About this exercise » If a line in the entries below includes "level", pick it out and copy it.
=== Extracted information ===
Simulation summary

When rock-salt GeS (space group Fm-3m) is calculated with LDA, the average volume per atom is 19 A^3/atom. Measurements on GeS (Pnma) find a volume of 20.48 Å³/atom (diffraction).
We ran PBE on MnFeCo6 (space group P4/mmm) (remark: doubtful) and found that its magnetization M is 1.7 μ_B/atom.
We ran PET-OMat-S (machine-learned potential) on ordered Ge0.25Si0.75 (space group R3m) (-2.4% axial strain in the [0001] direction) and found that its strain energy per atom is 6.240 meV atom⁻¹ and its uniaxial tensile stress (negative in compression) is -3.936 GPa.
We ran PBE on ordered KTa0.5Nb0.5O3 (space group Fm-3m) (-1.6% biaxial strain parallel to (001)) and found that its D_calc is 5.860 g/cm3, its mean distance to the closest neighbouring atom is 2.150 Å, its shortest K nearest-neighbour distance is 2.800 Å, its longest K–neighbour distance in the first coordination sphere is 2.832 Å and its lattice strain perpendicular to the (001) planes is 0.626 %.
When CuO (space group Fm-3m) is calculated with revPBE, the theoretical band gap Eg is 0.0 eV.
We ran MACE-MPA-0 (machine-learned potential) on Ga6Sb5As (space group P3m1) and found that its elastic modulus C44 is 22.31 GPa.
We ran MACE-MPA-0 (machine-learned potential) on ordered Mg0.5Zn0.5WO4 (space group P2) (-2% biaxial strain parallel to (001)) and found that its strain energy per atom is 6.984 meV atom⁻¹ and its mean in-plane stress σ∥ (positive = tensile) is -5.092 GPa.
When Mg2SSe (space group P-4m2) (+3.6% biaxial strain in the (001) plane, other dimensions held) is calculated with GW (G0W0@PBEsol), the theoretical band gap Eg is 3.9 eV.
When a two-dimensional crystal of SnS2 (+4.5% equibiaxial in-plane strain) is calculated with HSE06@PBE, the electron affinity χ is 5.1 eV.
When TaRuIrCo (space group Pmmm) (-1.6% axial strain in the [100] direction) is calculated with MS2, the near-Fermi-level density of states (DOS, window half-width ≈ 0.2 eV) is 0.744 states/eV per atom and the avg. Fermi velocity vF is 3.982 10⁵ m/s.
We ran PBE on NbZr2O6 (space group Immm) and found that its cell length a is 3.596 Å, its lattice parameter b is 5.063 Å, its c is 10.80 Å, its D_calc is 6.271 g/cm3, its mean distance to the closest neighbouring atom is 2.185 Å and its shortest O nearest-neighbour distance is 2.178 Å.
When cubic perovskite SrTiO3 (under an applied pressure of 4 GPa) is calculated with rigid-ion Morse (force field), the frequency of the lowest Γ-point optical mode (negative values denote imaginary frequencies) is 178.3 cm-1.
We ran r2SCAN on AlN (space group F-43m) and found that its average volume per atom is 10 A^3/atom. In the lab, AlN (P63mc) shows a volume of 10.43 Å³/atom (diffraction).
We ran GLLB-SC on ferroelectric LiNbO3 (space group R3c) (remark: doubtful) and found that its me* is 1.33 m0.
We ran PBE+D3(BJ) on BiSb3Te6 (space group Cm) (+2% biaxial strain parallel to (001)) and found that its cell length a is 15.53 Å, its lattice parameter b is 4.340 Å, its c is 9.446 Å, its D_calc is 7.015 g/cm3, its mean distance to the closest neighbouring atom is 2.921 Å and its shortest Sb nearest-neighbour distance is 2.880 Å.
We ran GW (G0W0@PBEsol) on ordered Ga0.5Al0.5N (space group R-3m) and found that its theoretical band gap Eg is 3.7 eV.
We ran r2SCAN on Ca2Hg3Sn (space group R-3m) (keeping the Ca2Hg3Ge lattice) (remark: doubtful: the k-mesh, or the interpolation on it, may be too coarse) and found that its near-Fermi-level density of states (DOS, window half-width ≈ 0.2 eV) is 0.421 states/eV per atom.
We ran PET-MAD-S 1.6 (machine-learned potential) on InAuSb2 (space group P3m1) and found that its average volume per atom is 32 A^3/atom.
When MgSnCSe (space group R3m) is calculated with HSE06, the theoretical Eg^dir is 0.196 eV.
When NaBiS2 (space group I41/amd) (+2% biaxial strain parallel to (001)) is calculated with PBEsol, the me* is 0.15 m0.
When ordered Si0.5Ge0.25Sn0.25 (space group Pmm2) ([100], [001] shear strain component = +3%) is calculated with PET-MAD-S 1.6 (machine-learned potential), the strain energy per atom is 3.407 meV atom⁻¹ and the stress in shear is 1.480 GPa.
When MgGeN2 (space group P3m1) (+2% biaxial strain in the (0001) plane) is calculated with PBEsol, the frequency of the lowest Γ-point optical mode (negative values denote imaginary frequencies) is 161.2 cm-1.
We ran PBE on LiH2OCl (space group Cmcm) (+1.5% biaxial strain in the (100) plane) (remark: without LO-TO splitting) and found that its top zone-centre optical mode is 3391 cm-1.
When Sr2NI (space group R-3m) (on the lattice of Ba2NI) is calculated with SevenNet-0 (machine-learned potential) (remark: without LO-TO splitting), the top zone-centre optical mode is 267 cm-1.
===
Exercise answer »
When TaRuIrCo (space group Pmmm) (-1.6% axial strain in the [100] direction) is calculated with MS2, the near-Fermi-level density of states (DOS, window half-width ≈ 0.2 eV) is 0.744 states/eV per atom and the avg. Fermi velocity vF is 3.982 10⁵ m/s.
We ran r2SCAN on Ca2Hg3Sn (space group R-3m) (keeping the Ca2Hg3Ge lattice) (remark: doubtful: the k-mesh, or the interpolation on it, may be too coarse) and found that its near-Fermi-level density of states (DOS, window half-width ≈ 0.2 eV) is 0.421 states/eV per atom.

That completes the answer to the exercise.